KSML provides two JSON Schema specification files that enable IDE validation, autocompletion, and error checking for your KSML files. These schemas help you write correct syntax and catch errors early in development.

The KSML project is available at: https://github.com/Axual/ksml

Understanding KSML Schemas

KSML provides two separate JSON schemas for different types of configuration files:

1. KSML Language Specification Schema

File: docs/ksml-language-spec.json
Validates: KSML definition files (e.g., processor.yaml, producer.yaml, pipeline.yaml)

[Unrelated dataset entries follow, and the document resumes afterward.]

When TiSi2 (Fddd) is measured, the work function is 3.95 eV. When the (100) face of C49 titanium disilicide in Cmcm (film 7.1 angstroms in thickness) is calculated with PBE, the WF is 4.29 eV. When the (001) face of rocksalt yttrium antimonide in Fm3̄m (film 18.6 angstroms in thickness) is calculated with WC, the WF is 4.23 eV. We ran PBEsol on the (110) face of CsCl-type IrAl (film 4.2 angstroms in thickness) and found that its WF is 5.09 eV. When the (110) face of TiCoNiAl in P4mm (film 6.2 angstroms in thickness) is calculated with r2SCAN, the WF is 4.48 eV. As measured, CoSi2 (Fm-3m) has a work function of 4.55 eV (polycrystal). When the (110) face of fluorite-type cobalt disilicide in Fm3̄m (film 3.8 angstroms in thickness) is calculated with LDA, the WF is 4.97 eV. When the (112̄0) face of WMo₂C₃ in P6̄m2 (film 8.6 angstroms in thickness) is calculated with PBEsol, the WF is 4.24 eV. We ran PBEsol on the (100) face of TaIrSi₂ in Pmn2₁ (film 8.3 angstroms in thickness) and found that its WF is 4.77 eV. We ran r2SCAN+rVV10 on the (010) face of W₃Ag in Cmmm (film 4.4 angstroms in thickness) and found that its WF is 4.60 eV. We ran LDA on the (010) face of Ti₃Cr₃S in Cm (film 7.6 angstroms in thickness) (remark: doubtful) and found that its WF is 3.52 eV. We ran PBEsol on the (110) face of MnNi₄ in I4/mmm (film 6.9 angstroms in thickness) (remark: doubtful) and found that its WF is 5.04 eV. When the (110) face of ordered CuHg₀.₅Zn₀.₅ in Pmmm (film 4.3 angstroms in thickness) is calculated with PW91, the WF is 4.39 eV. When the (101) face of Zr₂Al in I4/mcm (film 4.2 angstroms in thickness) is calculated with r2SCAN, the WF is 3.74 eV.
Computed values

TiRuAl2 [F-43m], +2.4% biaxial strain in the (001) plane / PBEsol / calculated bandgap energy: 0.63 eV
W2GaP [P4mm], on the lattice of W2SiP / HSEsol / calculated bandgap energy: 0.00 eV
Ti2Ru3AgAl2 [P4/mmm] / r2SCAN / calculated bandgap energy: 0.00 eV
Sr2SiO4 [I4/mmm], on the lattice of Ca2SiO4 / RS-DDH / calculated bandgap energy: 6.49 eV
La$_2$Y$_2$PSbBi$_2$ [P2/m], +1.2% isotropic strain within the (100) plane / HSE06 / calculated bandgap energy: 0.00 eV
GaNa$_2$F$_5$ [P4/mmm] / HSE06 / calculated bandgap energy: 7.37 eV
orthorhombic CdP$_2$, -1% uniaxial deformation along [010] / r²SCAN50 / calculated bandgap energy: 4.25 eV; vs expt.: unstrained CdP2 (phase not stated): band gap 2.02 eV
SnTe [Pnma] / HSE06 / calculated bandgap energy: 0.49 eV; vs expt.: SnTe (NaCl type, Fm-3m): band gap 0.18 eV (at L)
CdBr3 [C2] / DSH / calculated bandgap energy: 4.77 eV
Nb3ZrS5Te3 [P3m1] / r²SCAN+D3(BJ) / calculated bandgap energy: 0.00 eV
MgTe [Fm-3m], at 0.5 GPa / QSGW / calculated bandgap energy: 1.66 eV; vs expt.: MgTe (phase not stated) at ambient pressure: band gap 3.5 eV (approximate)
Hg$_3$CdSe$_2$STe [Cm] / LAK / calculated bandgap energy: 0.00 eV
AlGa$_5$P$_6$ [C222] / r2SCAN / calculated bandgap energy: 1.88 eV
CsKWO2F4 [Cm], +3% biaxial strain in the (001) plane, other dimensions held / r2SCAN / calculated bandgap energy: 3.51 eV
La$_2$SrS$_2$H$_4$ [I4/mmm], lattice parameters set to SrAc$_2$S$_2$H$_4$ values / r²SCAN+D3(BJ)-ATM / calculated bandgap energy: 1.66 eV
Ag2CdSiS4 [Pmn21], +0.8% biaxial strain in the (010) plane / HSE06 / calculated bandgap energy: 2.19 eV; vs expt.: unstrained Ag2CdSiS4 (Pmn21): band gap 2.56 eV (powder, diffuse reflectance)
AlInN$_2$ [R$\bar{3}$m], (11$\bar{2}$0) in-plane biaxial strain of +1.6%, no out-of-plane cell relaxation / PBEsol / calculated bandgap energy: 1.67 eV; vs expt.: Al0.5In0.5N (alloy, wurtzite, P63mc): optical gap 2.56 eV (film, sputtered on sapphire, degenerate n-type 10^20-10^21 cm-3, Burstein-Moss shifted)
CuK$_4$TlO$_2$S [P4/mmm] / MS-B86bl / calculated bandgap energy: 1.54 eV
Nb4Mo3Pt [Pmmm], +4.5% biaxial strain in the (001) plane, other dimensions held / r²SCAN+SOC / calculated bandgap energy: 0.00 eV
VScBa$_2$O$_6$ [Fm$\bar{3}$m] / MGGAC / calculated bandgap energy: 1.82 eV
Mn$_2$B [I4/mcm], +1% isotropic strain within the (100) plane / HSE06 / calculated bandgap energy: 0.00 eV; vs expt.: unstrained Mn2B (phase not stated): band gap 0 eV (a metal, no gap)
CdMgZnTe3 [Cc] / TASK / calculated bandgap energy: 2.83 eV
Ga$_2$Ru$_3$Mn [P$\bar{3}$m1], lattice parameters set to MnNi$_3$Ga$_2$ values / PBEsol+DMFT / calculated bandgap energy: 0.00 eV
Ge$_2$Sn$_4$Se$_5$Te [P3m1], -0.5% isotropic strain within the (11$\bar{2}$0) plane / HSE06 / calculated bandgap energy: 0.46 eV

This schema validates KSML stream processing definitions by ensuring:

  • Proper nesting and organization of streams, tables, functions, and pipelines
  • Valid property names for operations like transformValue, filter, aggregate, and join
  • Correct data types for each field (string, object, array, or boolean)
  • Required properties are present in each component
  • Pipeline operations and transformations follow proper formatting
Example KSML definition file
streams:
  input_stream:
    topic: tutorial_input
    keyType: string
    valueType: json
  output_stream:
    topic: filtered_data
    keyType: string
    valueType: json

functions:
  temperature_filtered:
    type: predicate
    expression: value.get('sensors', {}).get('temperature') > 20 and value.get('sensors', {}).get('humidity') < 80 and value.get('sensors', {}).get('location') == 'warehouse'
  log_message:
    type: forEach
    code: |
      log.info("Processed message: key={}, value={}", key, value)

pipelines:
  filtering_pipeline:
    from: input_stream
    via:
      - type: filter
        if: temperature_filtered
      - type: peek
        forEach:
          code: |
            log_message(key, value)
    to: output_stream

2. KSML Runner Configuration Schema

File: docs/ksml-runner-spec.json
Validates: KSML Runner configuration files (e.g., ksml-runner.yaml)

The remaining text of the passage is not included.